German cockroaches don't enter the home through windows and doors. Instead, they hide on furniture, appliances, and other items brought into the home from other infested locations. Farmers markets are notorious for housing German roaches, hiding in the bags and food brought back home. They thrive in filthy areas and reproduce like crazy – egg casings, called oothecas, are capable of holding up to 32 babies at a time. These eggs are hidden in places like the tops of cabinets and behind refrigerators by the mother. In some cases, fecal deposits are also observed on cabinets and kitchen appliances. They leave behind an orange dusty waste known as frass, which has strong associations with asthma. The presence of roaches on the counter at night, egg casings, and frass will give you a stronger idea of where to focus your efforts.

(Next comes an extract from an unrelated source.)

Computed values

- VTeSe, Ta substituting for V in a sheet, 8.33% Ta: LDA N(E) within ~0.4 eV of EF 0.736 states/eV per atom, spin polarization near the Fermi level -8.05 %, M_tot per cell 8.311 μ_B, largest local magnetic moment (spin contribution) 0.639 μ_B
- rhombohedral ZnHgSSe(11-20) in R3m, #160, 4.1 Å slab: LDA CBM depth below vacuum 3.70 eV
- tetragonal AlInP2 in P-4m2, #115, neutral In_{Al} center, 32-atom supercell: RPBE computed width of the largest electronic gap close to EF 1.728 eV, computed occupied-unoccupied gap 1.728 eV; vs experiment: In0.5Al0.5P (zincblende random alloy, F-43m): smallest direct gap = 2.6 eV (film, low-temperature optical absorption)
- SiSn in P3m1, (11-20) surface, 6.4 Å film, hydrogen-capped: PBE ionization energy 4.78 eV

The single biggest tip anyone can give about a roach infestation is to check behind the fridge. The refrigerator is an appliance that produces plentiful amounts of moisture and shelter, making it the ideal environment for large groups of roaches. In many cases, homeowners are shocked at what they find – hundreds of scattering roaches all over the walls and floor. This same idea applies to the dishwasher and stove as well.
The best bait for German roaches is MaxForce FC. It contains the active ingredient fipronil (also used for ants and termites) and has a domino effect on any roaches that consume it. The German cockroach is cannibalistic, meaning they will eat their dead family members in the absence of food. Because the fridge is an area with such high activity, it's a good idea to sweep any dead roaches behind the fridge. The roaches that have died from ingesting any bait will eat the other dead roaches and ingest the product that way. Never place a bait in areas that you've sprayed or you'll taint its allure, making it useless. Every product is different – make sure you know exactly how long any spray you are using lasts so you can determine the best times to treat or bait, and always read the product label. Glue boards or sticky traps designed for mice are often used in professional roach control programs to reduce numbers and monitor activity. These traps are great for catching large amounts of roaches and will give you a better idea of your progress.